There are still many p4d processes running, however, the overall peaks are generally lower showing that the new server is completing work sooner. There is also a visible peak due to Perforce commands queued while the Perforce database is locked during the daily checkpoint.
Number of Perforce Commands Run
The number of Perforce commands executed indicates the amount of Perforce client activity. The graphs below show both the total number of Perforce commands executed as well as the number of commands executed by regular (e.g. non-build system) users. The numbers do not correlate directly to the number of p4d processes in the previous graph. The following graphs are the number of Perforce commands logged over a one- minute period whereas the number of p4d processes running is a snapshot at a given point in time. However, the number of Perforce commands executed does correlate with the load average in that more expensive commands (those that use more CPU time) will tend to increase the load average. As expected, the production build system generates visible peaks on this graph as well.
Elapsed Time to Run Perforce Commands
The elapsed time to run the most commonly used Perforce commands is the biggest indicator of improvement between the old server and new server. Following are several charts showing the elapsed time to run commonly used Perforce commands on the old server and new server. Figures 13 through 20 are scatter plots of elapsed time of interesting Perforce commands, using a unique symbol for each Perforce command, over two hour and 48 hour time periods. Figures 13 through 16 are times for commands executed by all users. Figures 17 through 20 exclude commands executed by the production build system. Line markers for 30, 60 and 120 seconds have been added as well.
Figures 21 through 24 are bar charts showing average times of selected Perforce commands over a roughly two month period. The most dramatic improvement seen was for the verify command.
The elapsed time of a Perforce command depends on a variety of factors including the size and complexity of the Perforce client view, the load on the Perforce server, the type of Perforce command executed (interactive, buffered, suspended, etc) and whether the command was executed during the daily Perforce server checkpoint. Despite these factors, we believe the charts show a reasonable enough sample of Perforce usage at TiVo to demonstrate the new server is significantly faster when executing the most commonly used Perforce commands.

* **About this exercise**
Check these statements against the text on the Perforce servers. For each one, reply yes or no and quote exactly the words that decide it.
1. Figures 17 through 20 include commands executed by the production build system.
2. The verify command showed the most dramatic improvement.
3. The bar charts give average times over a period of roughly six months.

* **Data supplied**
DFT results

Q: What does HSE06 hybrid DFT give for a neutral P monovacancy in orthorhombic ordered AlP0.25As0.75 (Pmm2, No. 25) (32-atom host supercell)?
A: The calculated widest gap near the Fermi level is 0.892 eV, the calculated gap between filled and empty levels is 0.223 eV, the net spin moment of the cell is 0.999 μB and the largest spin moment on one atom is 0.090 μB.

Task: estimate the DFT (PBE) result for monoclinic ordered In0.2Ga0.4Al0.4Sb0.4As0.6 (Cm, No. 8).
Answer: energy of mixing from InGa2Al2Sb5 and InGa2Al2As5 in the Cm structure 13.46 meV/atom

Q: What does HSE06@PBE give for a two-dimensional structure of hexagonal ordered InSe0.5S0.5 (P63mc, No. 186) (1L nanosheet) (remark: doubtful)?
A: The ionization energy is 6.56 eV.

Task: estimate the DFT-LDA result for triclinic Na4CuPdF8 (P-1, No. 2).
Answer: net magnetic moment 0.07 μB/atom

* * *

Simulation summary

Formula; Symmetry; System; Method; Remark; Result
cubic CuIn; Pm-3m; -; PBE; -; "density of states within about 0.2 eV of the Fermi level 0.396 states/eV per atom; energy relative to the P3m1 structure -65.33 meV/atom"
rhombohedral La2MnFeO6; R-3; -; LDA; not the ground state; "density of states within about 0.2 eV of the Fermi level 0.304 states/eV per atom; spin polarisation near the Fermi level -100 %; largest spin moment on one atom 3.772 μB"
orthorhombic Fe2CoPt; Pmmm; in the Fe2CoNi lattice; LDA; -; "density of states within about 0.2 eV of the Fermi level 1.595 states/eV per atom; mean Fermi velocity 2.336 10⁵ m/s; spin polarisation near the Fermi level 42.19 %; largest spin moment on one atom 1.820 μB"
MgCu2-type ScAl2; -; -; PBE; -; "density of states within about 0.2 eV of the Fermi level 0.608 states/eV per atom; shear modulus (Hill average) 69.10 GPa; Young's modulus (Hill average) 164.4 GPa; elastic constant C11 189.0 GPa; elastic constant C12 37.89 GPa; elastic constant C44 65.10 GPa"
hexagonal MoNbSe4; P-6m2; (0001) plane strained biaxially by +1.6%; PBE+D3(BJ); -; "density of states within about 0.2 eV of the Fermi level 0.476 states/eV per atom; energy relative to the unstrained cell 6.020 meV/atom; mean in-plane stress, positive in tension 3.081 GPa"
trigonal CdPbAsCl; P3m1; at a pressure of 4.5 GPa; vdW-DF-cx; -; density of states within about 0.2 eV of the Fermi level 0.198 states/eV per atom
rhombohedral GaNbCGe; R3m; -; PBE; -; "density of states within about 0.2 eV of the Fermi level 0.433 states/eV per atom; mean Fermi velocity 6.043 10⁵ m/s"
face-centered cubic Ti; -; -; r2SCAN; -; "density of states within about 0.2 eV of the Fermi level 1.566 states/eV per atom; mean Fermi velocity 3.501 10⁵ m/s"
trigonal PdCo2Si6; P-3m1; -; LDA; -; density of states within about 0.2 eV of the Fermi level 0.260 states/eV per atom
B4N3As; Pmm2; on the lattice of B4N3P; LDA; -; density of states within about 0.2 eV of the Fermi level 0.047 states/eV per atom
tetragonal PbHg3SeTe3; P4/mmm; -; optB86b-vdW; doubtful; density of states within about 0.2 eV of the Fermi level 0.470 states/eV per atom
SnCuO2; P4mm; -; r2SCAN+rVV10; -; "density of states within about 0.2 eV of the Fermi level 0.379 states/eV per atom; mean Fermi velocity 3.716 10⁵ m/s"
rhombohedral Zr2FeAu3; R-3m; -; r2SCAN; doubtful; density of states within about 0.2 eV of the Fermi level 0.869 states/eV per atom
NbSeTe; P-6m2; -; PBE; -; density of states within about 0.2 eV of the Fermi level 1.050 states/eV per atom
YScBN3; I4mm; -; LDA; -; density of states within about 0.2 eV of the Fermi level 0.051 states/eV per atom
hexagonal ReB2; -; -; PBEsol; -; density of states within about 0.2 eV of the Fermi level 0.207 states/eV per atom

* **Written answer**
1. No: "Figures 17 through 20 exclude commands executed by the production build system."
2. Yes: "The most dramatic improvement seen was for the verify command."
3. No: "bar charts showing average times of selected Perforce commands over a roughly two month period"